Template function pointers get problematic as well:

template <typename T>
void(*ptr)(T&& t) = &f<T>; // again resolved to r-value reference

At first, they resolve to pure r-value reference as well, additionally they define a bunch of pointers instead of a single one, making the approach unusable within class scope:

class C
{
    template <typename T>
    void(*ptr)(T&& t); // fails (of course...)
};

So question now is: Is it possible at all to have indirect perfect forwarding via function pointers?

Admitted, already fearing the answer is 'no' (and currently falling back to l-value references), but still in hope of having overlooked something somewhere...

Answer 1

Background of the question is a mis-reading of Scott Meyer's article about forwarding references (called 'universal references' there).
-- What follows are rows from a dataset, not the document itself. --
Approximate values from a learned model for possibly hypothetical materials (not first-principles results).

Q: What does ML-DFT-HSE06 give for monoclinic potassium lanthanum uranium sulfide (K2La2US6) (C2/m, No. 12)?
A: The predicted VBM–CBM gap is 2.8 eV.

Q: What does ML-DFT-HSE06 give for BaLa2Si3O10 (P21/m)?
A: The predicted VBM–CBM gap is 6.8 eV.

Q: What does ML-r²SCAN+rVV10 give for monoclinic As3Hg2P12Tl3 (C2/m, No. 12)?
A: The predicted VBM–CBM gap is 1.0 eV.

Task: estimate the ML-r²SCAN+rVV10 result for rhombohedral As2Ca4Se (R-3m, No. 166).
Answer: shear modulus 21 GPa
Neural-network predictions for possibly hypothetical materials (not simulated directly)

## Ga<sub>0.9375</sub>Al<sub>0.0625</sub>N/Zn<sub>0.9375</sub>Mg<sub>0.0625</sub>O heterostructure, strained to Al<sub>0.0625</sub>Ga<sub>0.9375</sub>N (10−10)
ML-HSE06 with spin–orbit coupling results
remark: this method failed a lab check
electron barrier from Al<sub>0.0625</sub>Ga<sub>0.9375</sub>N into Mg<sub>0.0625</sub>Zn<sub>0.9375</sub>O: -0.35 eV

## Ga<sub>0.875</sub>Al<sub>0.125</sub>Sb/InSb heterostructure, strained to CdS<sub>0.1875</sub>Te<sub>0.8125</sub> (110)
ML-HSE06 with spin–orbit coupling results
remark: this method failed a lab check
electron barrier from Al<sub>0.125</sub>Ga<sub>0.875</sub>Sb into InSb: 0.06 eV

## Zn0.8125Cd0.1875S0.4375Se0.5625/Al0.8125Ga0.1875As on Al0.5625Ga0.4375As(001)
ML-HSE06 with spin–orbit coupling results
remark: this method failed a lab check
electron barrier from Zn<sub>0.8125</sub>Cd<sub>0.1875</sub>S<sub>0.4375</sub>Se<sub>0.5625</sub> into Al<sub>0.8125</sub>Ga<sub>0.1875</sub>As: 0.39 eV

## CdTe/Al<sub>0.125</sub>In<sub>0.875</sub>Sb heterostructure, strained to InSb (110)
ML-HSE06 with spin–orbit coupling results
remark: this method failed a lab check
electron barrier from CdTe into In<sub>0.875</sub>Al<sub>0.125</sub>Sb: -0.38 eV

formula & symmetry & system & theory & remark & result \\
\hline
monoclinic Sr$_{3}$TiB$_{6}$Ir$_{2}$O$_{18}$ & #12 & - & ML-r2SCAN meta-GGA & - & static ε$_{r}$ 11.7 \\
melt-quenched amorphous 31.1In2O3–20.5Ga2O3–34.8ZnO–13.6SnO2 (mol%) & - & - & ML-r2SCAN meta-GGA & a learned potential made the glass & DC dielectric constant 14.4 \\
wurtzite-derived BeCN$_{2}$ & - & H interstitial defect & an ML model of the study of a defect (r2SCAN, against HSE06's band edges) & further charges may be stable & defect formation enthalpy at mid-gap E$_{F}$ under the growth conditions most favourable to the defect 3.32 eV \\
hexagonal Hf & #194 & dilute Ag dopant & ML-r2SCAN meta-GGA & - & heat of solution with respect to the pure elemental solute 0.45 eV \\
rhombohedral Rb$_{3}$WO$_{3}$F$_{3}$ & #146 & - & ML-r2SCAN meta-GGA & - & modulus of rigidity 12.0 GPa \\
Y(BO4)2 & R-3m & - & ML-r2SCAN meta-GGA & without LO-TO splitting & highest Γ-point phonon frequency 1523 cm-1 \\
In3NbS6 & P3m1 & (11-20) surface & ML-r2SCAN meta-GGA & - & E$_{ads}$(O) from r2SCAN -0.20 eV \\
K4AgBr5 & I213 & - & ML-r2SCAN+rVV10 & - & incompressibility 16.8 GPa \\
La$_{0.7}$Al$_{0.3}$O$_{1.5}$/ML WS$_{2}$ gate stack & - & - & ML-r2SCAN with hybrid band edges & a learned potential made the glass; this method failed a lab check & conduction band offset (La$_{0.7}$Al$_{0.3}$O$_{1.5}$ relative to WS$_{2}$) 3.32 eV \\
LaRu in contact with SiO$_{2}$ & - & - & ML-r2SCAN meta-GGA & a learned potential made the glass & unrelaxed W$_{sep}$ 1.86 J m-2 \\
monoclinic Mg$_{3}$W$_{2}$O$_{9}$ & #11 & - & ML-HSE06 hybrid DFT & - & ion-clamped dielectric constant 2.74 \\
face-centered cubic Pt & - & dilute Sr dopant & ML-r2SCAN meta-GGA & - & heat of solution with respect to the pure elemental solute -0.43 eV \\
tetragonal Li$_{2}$FeF$_{4}$(001) surface & #139 & from the bulk band edges & ML-r2SCAN+U & - & VBM depth below vacuum 4.41 eV \\
CdS$_{1-x}$Se$_{x}$ (x = 0.6875)–InP heterointerface on InP(001) & - & - & ML-HSE06 + spin-orbit coupling & this method failed a lab check & conduction-band offset (InP minus CdS$_{0.3125}$Se$_{0.6875}$) 0.30 eV \\
orthorhombic Ti$_{2}$NbGa(041) surface & #63 & - & ML-r2SCAN meta-GGA & - & work function φ 3.91 eV \\
tetragonal As$_{6}$Ru$_{5}$N$_{5}$ & #115 & neutral As vacancy defect, at the As-rich extreme & ML-r2SCAN meta-GGA & - & energy of formation 2.01 eV \\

Estimates, from a fitted model

For each compound: ML-estimated formation enthalpy [eV/atom]; ML-estimated thermal expansion coefficient α [10⁻⁶/K]; ML-estimated highest phonon frequency [cm⁻¹]; ML-estimated polycrystalline bulk modulus [GPa]
Ag3SbTe2: -0.12, 20.9, 160, 42.4
FeBrO [Pmmn]: -1.3, 16.7, 610, 33.4
Li3YSbP: -1.0, 17.4, 390, 51
SrBH5: -0.45, 22.2, 2500, 30.4
Sr3MgO4: -3.0, 12.9, 450, 102
CoTe0.356S0.534: -0.38, 12.6, 380, 81
FeN0.8918O0.0182: -0.23, 9.0, 630, 192
Mo2S: -0.40, 9.8, 400, 163
AlNO4: -1.4, 19.7, 1500, 29.8
AlZn2H7: 0.00, 19.3, 2200, 20.1
NdMn2: -0.04, 14.5, 240, 63
tantalum tetrabromide: -1.0, 26.0, 280, 16.3
Zr3Si5: -0.80, 9.7, 430, 137
Br9ErMg3: -1.9, 26.8, 300, 19.3
Er0.92Mn1.08O3: -3.0, 8.6, 660, 171
YbGe3: -0.45, 16.1, 230, 75
La3Rh22 [I41/amd]: -0.19, 8.6, 260, 184
Ca6HfS8: -2.3, 12.9, 350, 58
GdCd0.75Co0.25O2.968 [Pnma]: -2.6, 9.4, 630, 152
KBiF4: -2.6, 25.7, 400, 42.3
NaCa4: -0.02, 29.8, 170, 15.4
Nb2Ga5 [P4/mbm]: -0.32, 11.5, 290, 126
Ag2Ni3F8: -1.9, 15.0, 510, 87
RbHCl2: -1.5, 39.7, 1400, 13.6
Li5Co3F14: -2.6, 22.9, 640, 42.4
GdPd2: -0.9, 12.4, 200, 122
Pt3F8: -1.2, 16.2, 600, 46.1
Al13As4: -0.18, 12.8, 380, 67
Sr2Cu3As2O2 [I4/mmm]: -1.3, 17.6, 420, 71
CuH2: 0.13, 20.2, 1800, 60
Ga7O10: -2.3, 5.7, 750, 186
La2ZnF8: -3.9, 14.9, 520, 81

{"formula": "ReAu5As3Sb9", "sg": "P-3", "case": "(10-11) face", "xc": "an ML model of the study of adsorption in HSE06 (starting from r2SCAN's structures)", "DFT-HSE06 adsorption energy of atomic nitrogen [eV]": 0.8}
{"formula": "Nd3MgZnRuO2F7", "sg": "P-1", "xc": "ML-r²SCAN", "effective mass of holes [m₀]": 6}
{"formula": "copper niobium fluoride CuNb3F18", "sg": "R-3", "xc": "ML-r2SCAN+rVV10", "shear modulus of elasticity [GPa]": 16}
{"formula": "C13H16O2", "sg": "P21", "xc": "ML-r²SCAN", "high-frequency dielectric constant": 2.7}
{"formula": "CsTaOCl4", "sg": "C2", "xc": "ML-r2SCAN+rVV10", "heat of formation [eV atom⁻¹]": -2.2}
{"formula": "monolayer BiOCl on VTe2", "xc": "ML-r2SCAN+rVV10", "unrelaxed W_sep [J m-2]": 0.2}
{"formula": "intermetallic Pu2ZnGa3", "sg": "P4/mmm", "case": "(100) face", "xc": "an ML model of the study of adsorption in HSE06+D4 (starting from r2SCAN's structures)", "hydrogen adsorption energy E_ads at the HSE06-D4 level [eV]": -0.6}
{"formula": "Na2Ca4Zn2CdMo2O14", "sg": "R3", "xc": "ML-r²SCAN", "high-frequency dielectric constant": 4.2}
{"formula": "BPSe4", "sg": "I-4", "case": "diffusion of interstitial selenium, path: the easiest", "xc": "ML-r2SCAN+rVV10 on a learned potential's paths", "migration energy ΔEm [eV]": 0.4}
{"formula": "Hf5Nb5V2C12", "sg": "R-3m", "case": "Nb and V on each other's sites, charge: 0", "xc": "ML-r²SCAN", "antisite pair formation energy (nearby sites) [eV]": -0.1}
{"formula": "potassium tantalum nickel arsenide K2TaNiAs2", "sg": "P-4m2", "xc": "ML-r2SCAN+rVV10", "heat of formation [eV atom⁻¹]": -0.5}
{"formula": "SiC6Sb2H18Cl4", "sg": "P21/c", "case": "(100) face", "xc": "ML-r2SCAN+rVV10", "IP [eV]": 6.2}
{"formula": "a-HfSiO4 covered by crystalline TaC, with 7 O/nm² at the interface", "xc": "ML-r²SCAN", "remark": "a learned potential made the glass", "rigid work of separation [J m-2]": 1.4}
{"formula": "As2S3 (010) (P21/c) deposited on GaAs (110) (F-43m), lattice match 3", "xc": "ML-r2SCAN+rVV10", "remark": "this method failed a lab check", "interfacial work of separation [J m-2]": 0.3}
{"formula": "MnCr2As2Au2O12", "sg": "Amm2", "xc": "ML-r²SCAN", "predicted bandgap energy [eV]": 0.3}
{"formula": "calcium gold telluride Ca2AuTe", "sg": "R-3m", "xc": "ML-r2SCAN+rVV10", "compression modulus [GPa]": 42}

The article gave the impression of such forwarding references existing as a separate type in parallel to ordinary l-value and r-value references. This is not the case, though, instead it is a hypothetical construct to explain special deduction rules that exist if template parameters serve as function parameter types.

As such a type does not exist in consequence it is not possible to declare a function pointer using that type, proving indirect perfect forwarding via function pointer impossible to realise.

Answer 2

The first example uses template argument deduction and reference collapsing rules to compute the correct type. When you explicitly supply the template arguments this disables deduction and the supplied type is substituted directly, resulting in the rvalue reference.

Answer 3

A forwarding reference is not only a hypothetical concept. It is the name given to a specific kind of rvalue reference which has special deduction rules in template argument deduction.

Specifically according to [temp.deduct.call]/3:

A forwarding reference is an rvalue reference to a cv-unqualified template parameter that does not represent a template parameter of a class template (during class template argument deduction ([over.match.class.deduct])). If P is a forwarding reference and the argument is an lvalue, the type “lvalue reference to A” is used in place of A for type deduction.

Except for this special rule (and one other in [temp.deduct.type]), a forwarding reference behaves just like any other rvalue reference.

In particular when providing a template argument for T, there is no template argument deduction happening and substitution is performed directly. In substitution the usual reference collapsing rules are applied.

So f<Test> will yield the function parameter Test&& which is a rvalue reference and f<Test&> will yield the function parameter Test& (collapsed from && being applied to Test&).

These are also the template arguments that would be deduced for a rvalue argument and a lvalue argument in a function call without explicit template arguments. If the reference was not a forwarding reference, then T could never be deduced to a reference and the function parameter would always be a rvalue reference after substitution. The special adjustment of A mentioned in the quote allows T to be deduced to an lvalue reference type, so that the collapsing rules will result in an lvalue reference function parameter as well.

Forwarding references can only exist in templates. A function or specialization of a template cannot have a forwarding reference. They are not somehow a different category of reference from rvalue/lvalue references. They work in templates only by deducing to different types for different value categories of arguments and produce distinct specializations for each value category.

---

So, since a function pointer must point to a function, not a function template, which of the two specializations for the value category of the argument to choose, has to be decided when taking the function pointer.

If deduction of any kind is expected, then a function pointer cannot offer that. Instead a lambda or functor type should be used which can perform deduction and can choose the function or function template specialization to call based on value category.

Answer 4

Perfect forwarding requires the template argument to be deduced. A function pointer can only point to a single function, not to a set of overloads, and not to a function template.

You can get a function pointer to either the r-value reference instantiation:

decltype(&f<Test&&>) ptr1 = &f<Test&&>;
ptr1(Test());     // output: move

or the l-value instantiation:

decltype(&f<Test&>) ptr2 = &f<Test&>;
ptr2(t);          // output: copy

But not to both at the same time. ptr1 and ptr2 are pointers to functions of different type.

When you want something to hold not just a single function but more than one overload you can use a type with member functions. For example with a lambda expression:

auto fw = [](auto&& t){ test(std::forward<decltype(t)>(t)); };
fw(t);          // output: copy
fw(Test());     // output: move